6. Max-Out Retirement Accounts and 7. Hyper-Accumulation

The above chart showing returns after a market bottom applies to everyone investing, not just those contributing to their Roth IRA or HSA. How do you know which account to contribute to, though? In this past article of FYI by FTE, I broke down when to consider contributing to Roth vs. pre-tax. Generally, if your combined marginal tax rate is under 25%, you may want to contribute to Roth; over 30%, pre-tax; and in-between is a gray area. The article “Should I Contribute to Roth Accounts?” has several more factors that should also be taken into consideration.

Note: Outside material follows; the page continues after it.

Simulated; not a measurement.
{"formula": "La4TeSeS2", "space_group": "P2/m", "property": "band gap", "method": {"name": "HSE06, without phonons or spin–orbit coupling, but for the values that name the coupling", "program": "dft", "known_error": "In our tests HSE06 closed several narrow gaps, of up to 0.3 eV, and an optical one of 0.75 eV. A zero can also be false where the real crystal has a lower symmetry."}, "notes": ["The calculation keeps the crystal's symmetry, so it could miss a gap that needs orbitals or charges to order, or atoms to pair."], "structure": {"cell": {"a": 7.414, "b": 4.263, "c": 7.512, "beta": 109.06}, "sites": [["La", "2m", 0.2513, 0, 0.7241], ["La", "2n", 0.2705, 0.5, 0.2831], ["Te", "1a", 0, 0, 0], ["Se", "1e", 0.5, 0.5, 0], ["S", "1f", 0, 0.5, 0.5], ["S", "1g", 0.5, 0, 0.5]], "relaxed_in": "r²SCAN+rVV10", "starting_structure": "a calculated one from the Alexandria database"}, "values": {"band_gap_eV": 0.0, "band_gap_with_spin_orbit_eV": 0.0}, "ground_state": {"method": "r²SCAN+rVV10", "program": "dft", "energy_above_hull_meV_per_atom": 14, "band_gap_eV": 0.0, "band_gap_with_spin_orbit_eV": 0.0, "magnetic_order": "none"}, "notes_on_the_results": {"notes": ["When HSE06 is made self-consistent with spin–orbit coupling, there is still no gap."]}, "run_times": {"this_property": ["HSE06 single point with band energies (8 atoms, 80 k-points, bands at 12 k-points): 4.8 min on 16 vCPUs (AMD EPYC).", "r²SCAN+SOC single point with band energies (8 atoms, 120 k-points, with a search for the band edges over many further k-points): 47 s on 16 vCPUs (AMD EPYC).", "HSE06+SOC single point with band energies (8 atoms, 80 k-points, bands at 4 k-points): 4.6 min on 16 vCPUs (AMD EPYC).", "r²SCAN single point (8 atoms, 48 k-points): 9 s on 4 vCPUs (AMD EPYC).", "r²SCAN single point (8 atoms, 384 k-points): 10 s on 16 vCPUs (AMD EPYC).", "r²SCAN single point with band energies (8 atoms, 224 k-points, bands at 311 k-points): 19 s on 16 vCPUs (AMD EPYC).", "Together these used 2.9 vCPU-hours."]}}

Tax-advantaged retirement accounts typically take priority over taxable accounts, but that doesn’t mean taxable accounts should be ignored altogether. They offer you valuable flexibility in retirement as they have no age restrictions on access and come with additional tax diversity.

8. Prepaid Future Expenses and 9. Low-Interest Debt

The current market downturn doesn’t really impact saving for future expenses, but it could impact your plan to pay off your low-interest debt. As Brian recently mentioned on the show, he is slowing down a bit on pre-paying his low-interest mortgage in this down market. It could be worth not prioritizing low-interest debt early when the market is so attractive, especially if you are under age 45.

What should I invest in?

Should the current market conditions cause you to completely rethink your investment strategy? Although tweaks here and there may be helpful, overall, your investment strategy should be good before a downturn, during a downturn, and after a downturn. Index funds consistently outperform actively managed funds, with about 90% or more of passive funds outperforming active funds over longer periods of time. For younger investors, low-cost index funds and target date index funds are worth considering in your investment allocation. If you’ve reached the point where a more personalized portfolio makes sense, and feel like your portfolio can be more optimized to your specific situation, don’t be afraid to reach out to a professional.

Nobody likes when the market is down, especially when it’s down for multiple months. Bear markets are a normal but fortunately uncommon part of the investing journey. It can be tempting to try something new when it feels like investing isn’t working like it used to, but staying the course is most often the right decision.